Understanding Connecticut’s new commercial real estate receivership law

A new law concerning the creation of receiverships for cases involving commercial real estate in Connecticut went into effect on July 1.

The law, which closely follows a draft proposal put forward by the nonprofit Uniform Law Commission (ULC), will update rules and procedures in Connecticut regarding situations where receiverships are required for commercial properties that are the subject of legal disputes.

“The bill was designed to fill several gaps in our statutes concerning the rules for the appointment and powers of receiverships over commercial matters,” said State Rep. Steven Stafstrom, the sponsor of the 2021 bill proposing the act.

Stafstrom, who represents House District 129 in Bridgeport, is also the chairman of the Judiciary Committee and an attorney at Pullman & Comley, LLC.
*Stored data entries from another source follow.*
According to r²SCAN, orthorhombic W₂NiB₂ (Immm) has a volume of 10.2 Å³ per atom.
According to r²SCAN, ZrNiSiAs (P4/nmm) has a volume of 15.6 Å³ per atom.
According to r²SCAN, KBiF4 (I41/amd) has a volume of 16.3 Å³ per atom.
According to r²SCAN, CrB-type LaGa (Cmcm) has a volume of 28.0 Å³ per atom.
At the r²SCAN level, Ba3ClF5 (P4/mmm) shows a volume of 21.4 Å³ per atom.
According to r2SCAN+rVV10, BaYCuTe3 (Cmcm) has a volume of 30.9 Å³ per atom. Experiment gives it a volume of 30.44 Å³/atom (diffraction).
According to GGA-PBEsol, orthorhombic Na₂CaCl₄ (Pbam) has a volume of 24.4 Å³ per atom.
At the LDA level, hexagonal CuTa₂PS₂ (P6₃mc) shows a volume of 15.3 Å³ per atom.
According to r²SCAN, TlMo6S8 (R-3) has a volume of 19.6 Å³ per atom.
At the r²SCAN level, BaPt(SeO3)2 (C2/m) shows a volume of 17.2 Å³ per atom.
According to r2SCAN+rVV10, monoclinic SrMgP₂O₇ (C2/c) has a volume of 13.9 Å³ per atom. Measurements on SrMgP2O7 (P21/c) find a volume of 12.72 Å³/atom (293 K, diffraction).
According to r²SCAN, NaCl-type ZnS has a volume of 16.2 Å³ per atom. When ZnS (10-layer polytype, P63mc) is measured, the volume is 19.76 Å³/atom (diffraction).
According to GGA-PBE, tetragonal CsRhPb₄ (P4/nbm) has a volume of 35.6 Å³ per atom.
At the r²SCAN level, monoclinic Li₅SiN₃ (C2/m) shows a volume of 8.6 Å³ per atom.
At the r²SCAN level, K2La2Ti3O10 (I4/mmm) shows a volume of 13.2 Å³ per atom.
According to r²SCAN, tetragonal KLaF₄ (I4₁/amd) has a volume of 17.0 Å³ per atom.
At the r²SCAN level, AgAlGe2O6 (C2/c) shows a volume of 11.4 Å³ per atom.
According to r²SCAN, TmGaO3 (P63cm) has a volume of 11.8 Å³ per atom.
According to r2SCAN+rVV10, 2H delafossite AgInO₂ has a volume of 14.6 Å³ per atom. Experimentally, AgInO2 (R-3m) has a volume of 14.63 Å³/atom (diffraction).
At the r²SCAN level, orthorhombic KSrLaF₆ (Imm2) shows a volume of 16.8 Å³ per atom.
At the GGA-PBE level, tetragonal Y₂Os (I4/mcm) shows a volume of 24.6 Å³ per atom.
According to r²SCAN, ErVO4 (I41/a) has a volume of 11.5 Å³ per atom. As measured, ErVO4 (I41/amd) has a volume of 13.17 Å³/atom (diffraction).
According to GGA-PBEsol, Ba2MgF6 (I4/mmm) has a volume of 14.6 Å³ per atom.
According to r²SCAN, monoclinic BeGa₂I₄ (P2₁) has a volume of 35.9 Å³ per atom.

“Among the things it does is establish rules for appointing a receiver, including when a court is authorized to appoint one, what a receiver’s powers and duties are, and what the duties of the owner of a property in receivership is,” Stafstrom said, noting it also clarifies when a receiver can operate as a stay on certain court proceedings.

Receiverships are set up during legal disputes – typically involving repayment of loans – over commercial real estate to maintain services to tenants. They are entitled to the rent that would typically be collected by the property owner in return for maintaining tenants access and fulfilling other terms of the lease.

Connecticut joins 11 other states in enacting a version of the Uniform Commercial Real Estate Receivership Act (UCRERA) as proposed by the ULC. The organization proposes many bills to U.S. states and administrative regions, with the goal of implementing laws which are both best practices in the related fields while reducing confusion and ambiguity arising from differences in state law.

In the case of the Connecticut implementation of UCRERA, the law will also have important implications within the state.

“It’s not just the predictability across state borders,” said John Loughnane, a partner in the business department at White and William LLP in Boston. “The sponsors of these uniform laws definitely try to promote predictability across state borders so there’s generally the same rules of the road as you move from state to state, that’s definitely helpful.”

“But,” continued Loughnane, “I would say that just as helpful is promoting uniformity within a state. What you have here with commercial real estate receiverships in states that have not adopted this act is a lot of unpredictability from judge to judge, from court to court and from case to case within the state.”

Loughnane described the current system as being one where judges are largely left to make their own decisions, which can occasionally benefit one party or another in disputes over commercial real estate loans.

“I’d say that the greatest benefit is promoting uniformity within Connecticut as to the use of receiverships,” Loughnane said. “The values are the virtues of a predictable set of rules that promote consistency, try to curtail cost, and promote transparency. It can be good for everybody involved including the borrowers or the lenders, unsecured creditors or other parties that may be affected by a distressed party. It’s good for the court system – frankly, it’s good for the lawyers as well.”

“The immediate effect you are going to see from this,” added Steven Coury, who is also a partner at White and Williams, “is that lenders are going to now put a provision in their loan documents that specifically authorizes the appointment of a receiver under the exact terms of the law. That’s going to change immediately. By putting this specifically into a mortgage or the loan agreement you now have the right to appoint the receiver.”

Coury noted that rules like this may be welcome by many under current economic conditions, saying “office owners now don’t have the rental incomes that they once did. They can’t service the mortgages that were entered into several years ago and they don’t want to put in more equity to save the property. At the same time you do have existing tenants who have their needs. You have to keep the lights on, you have to keep the grass cut. You have to service those tenants.”

Under the terms of Connecticut’s UCRECA, the terms of receiverships in place prior to July 1 will not be altered, but all established after that date must adhere to the new law.